» Exercise directions
A word-for-word transcription of every record is needed.

Recorded data: Begin

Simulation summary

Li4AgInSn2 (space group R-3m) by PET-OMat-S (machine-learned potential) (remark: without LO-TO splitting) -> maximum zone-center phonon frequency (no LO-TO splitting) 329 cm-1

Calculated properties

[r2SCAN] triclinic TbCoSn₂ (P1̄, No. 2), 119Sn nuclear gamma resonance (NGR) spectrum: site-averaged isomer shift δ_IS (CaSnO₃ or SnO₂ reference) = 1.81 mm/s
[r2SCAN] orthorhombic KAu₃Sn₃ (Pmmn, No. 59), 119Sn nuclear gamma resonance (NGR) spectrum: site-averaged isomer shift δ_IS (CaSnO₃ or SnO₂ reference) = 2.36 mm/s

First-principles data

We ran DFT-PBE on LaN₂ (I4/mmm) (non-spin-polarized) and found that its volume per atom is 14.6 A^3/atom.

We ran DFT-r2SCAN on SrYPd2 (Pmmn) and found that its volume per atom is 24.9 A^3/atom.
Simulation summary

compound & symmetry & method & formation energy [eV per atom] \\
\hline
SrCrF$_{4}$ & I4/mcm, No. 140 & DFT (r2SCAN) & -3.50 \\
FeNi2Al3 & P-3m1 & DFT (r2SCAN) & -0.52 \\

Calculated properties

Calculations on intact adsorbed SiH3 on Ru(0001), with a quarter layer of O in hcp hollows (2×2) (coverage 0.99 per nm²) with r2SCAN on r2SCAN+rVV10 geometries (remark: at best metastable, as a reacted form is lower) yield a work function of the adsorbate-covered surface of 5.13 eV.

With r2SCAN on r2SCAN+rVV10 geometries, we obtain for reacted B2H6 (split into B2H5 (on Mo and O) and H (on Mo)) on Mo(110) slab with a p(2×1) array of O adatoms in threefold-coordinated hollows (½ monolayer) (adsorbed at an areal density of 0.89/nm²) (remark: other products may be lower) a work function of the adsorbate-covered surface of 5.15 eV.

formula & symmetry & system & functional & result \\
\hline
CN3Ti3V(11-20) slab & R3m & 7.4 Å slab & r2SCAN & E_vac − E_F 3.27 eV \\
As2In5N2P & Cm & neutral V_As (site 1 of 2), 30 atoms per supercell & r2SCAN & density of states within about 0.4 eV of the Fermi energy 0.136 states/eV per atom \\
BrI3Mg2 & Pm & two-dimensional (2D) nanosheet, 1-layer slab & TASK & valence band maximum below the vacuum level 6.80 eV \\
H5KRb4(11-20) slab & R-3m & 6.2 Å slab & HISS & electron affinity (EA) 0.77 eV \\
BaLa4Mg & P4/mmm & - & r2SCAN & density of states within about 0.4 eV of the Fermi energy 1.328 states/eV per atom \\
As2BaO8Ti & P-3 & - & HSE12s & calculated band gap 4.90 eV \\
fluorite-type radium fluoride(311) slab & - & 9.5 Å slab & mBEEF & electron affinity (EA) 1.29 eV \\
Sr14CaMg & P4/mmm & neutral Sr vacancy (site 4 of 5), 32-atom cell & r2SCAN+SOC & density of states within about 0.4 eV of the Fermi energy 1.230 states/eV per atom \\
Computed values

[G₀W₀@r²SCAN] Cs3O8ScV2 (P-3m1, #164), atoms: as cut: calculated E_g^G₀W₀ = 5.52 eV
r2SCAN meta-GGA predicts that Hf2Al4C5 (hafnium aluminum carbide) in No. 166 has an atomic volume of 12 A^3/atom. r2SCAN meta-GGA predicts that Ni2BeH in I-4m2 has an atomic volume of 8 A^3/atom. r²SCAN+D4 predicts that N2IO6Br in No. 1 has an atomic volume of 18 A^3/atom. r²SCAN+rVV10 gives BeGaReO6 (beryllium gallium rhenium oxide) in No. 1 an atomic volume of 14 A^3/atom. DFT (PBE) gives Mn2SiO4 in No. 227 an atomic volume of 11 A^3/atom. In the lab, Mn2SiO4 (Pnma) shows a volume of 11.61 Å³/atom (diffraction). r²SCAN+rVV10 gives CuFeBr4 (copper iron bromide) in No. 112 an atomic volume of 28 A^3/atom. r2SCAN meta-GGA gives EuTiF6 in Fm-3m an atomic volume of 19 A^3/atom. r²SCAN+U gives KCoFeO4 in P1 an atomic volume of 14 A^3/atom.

Recorded data: End

» Expected answer
Simulation summary

Li4AgInSn2 (space group R-3m) by PET-OMat-S (machine-learned potential) (remark: without LO-TO splitting) -> maximum zone-center phonon frequency (no LO-TO splitting) 329 cm-1

Calculated properties

[r2SCAN] triclinic TbCoSn₂ (P1̄, No. 2), 119Sn nuclear gamma resonance (NGR) spectrum: site-averaged isomer shift δ_IS (CaSnO₃ or SnO₂ reference) = 1.81 mm/s
[r2SCAN] orthorhombic KAu₃Sn₃ (Pmmn, No. 59), 119Sn nuclear gamma resonance (NGR) spectrum: site-averaged isomer shift δ_IS (CaSnO₃ or SnO₂ reference) = 2.36 mm/s

First-principles data

We ran DFT-PBE on LaN₂ (I4/mmm) (non-spin-polarized) and found that its volume per atom is 14.6 A^3/atom.

We ran DFT-r2SCAN on SrYPd2 (Pmmn) and found that its volume per atom is 24.9 A^3/atom.
Simulation summary

compound & symmetry & method & formation energy [eV per atom] \\
\hline
SrCrF$_{4}$ & I4/mcm, No. 140 & DFT (r2SCAN) & -3.50 \\
FeNi2Al3 & P-3m1 & DFT (r2SCAN) & -0.52 \\

Calculated properties

Calculations on intact adsorbed SiH3 on Ru(0001), with a quarter layer of O in hcp hollows (2×2) (coverage 0.99 per nm²) with r2SCAN on r2SCAN+rVV10 geometries (remark: at best metastable, as a reacted form is lower) yield a work function of the adsorbate-covered surface of 5.13 eV.

With r2SCAN on r2SCAN+rVV10 geometries, we obtain for reacted B2H6 (split into B2H5 (on Mo and O) and H (on Mo)) on Mo(110) slab with a p(2×1) array of O adatoms in threefold-coordinated hollows (½ monolayer) (adsorbed at an areal density of 0.89/nm²) (remark: other products may be lower) a work function of the adsorbate-covered surface of 5.15 eV.

formula & symmetry & system & functional & result \\
\hline
CN3Ti3V(11-20) slab & R3m & 7.4 Å slab & r2SCAN & E_vac − E_F 3.27 eV \\
As2In5N2P & Cm & neutral V_As (site 1 of 2), 30 atoms per supercell & r2SCAN & density of states within about 0.4 eV of the Fermi energy 0.136 states/eV per atom \\
BrI3Mg2 & Pm & two-dimensional (2D) nanosheet, 1-layer slab & TASK & valence band maximum below the vacuum level 6.80 eV \\
H5KRb4(11-20) slab & R-3m & 6.2 Å slab & HISS & electron affinity (EA) 0.77 eV \\
BaLa4Mg & P4/mmm & - & r2SCAN & density of states within about 0.4 eV of the Fermi energy 1.328 states/eV per atom \\
As2BaO8Ti & P-3 & - & HSE12s & calculated band gap 4.90 eV \\
fluorite-type radium fluoride(311) slab & - & 9.5 Å slab & mBEEF & electron affinity (EA) 1.29 eV \\
Sr14CaMg & P4/mmm & neutral Sr vacancy (site 4 of 5), 32-atom cell & r2SCAN+SOC & density of states within about 0.4 eV of the Fermi energy 1.230 states/eV per atom \\
Computed values

[G₀W₀@r²SCAN] Cs3O8ScV2 (P-3m1, #164), atoms: as cut: calculated E_g^G₀W₀ = 5.52 eV
r2SCAN meta-GGA predicts that Hf2Al4C5 (hafnium aluminum carbide) in No. 166 has an atomic volume of 12 A^3/atom. r2SCAN meta-GGA predicts that Ni2BeH in I-4m2 has an atomic volume of 8 A^3/atom. r²SCAN+D4 predicts that N2IO6Br in No. 1 has an atomic volume of 18 A^3/atom. r²SCAN+rVV10 gives BeGaReO6 (beryllium gallium rhenium oxide) in No. 1 an atomic volume of 14 A^3/atom. DFT (PBE) gives Mn2SiO4 in No. 227 an atomic volume of 11 A^3/atom. In the lab, Mn2SiO4 (Pnma) shows a volume of 11.61 Å³/atom (diffraction). r²SCAN+rVV10 gives CuFeBr4 (copper iron bromide) in No. 112 an atomic volume of 28 A^3/atom. r2SCAN meta-GGA gives EuTiF6 in Fm-3m an atomic volume of 19 A^3/atom. r²SCAN+U gives KCoFeO4 in P1 an atomic volume of 14 A^3/atom.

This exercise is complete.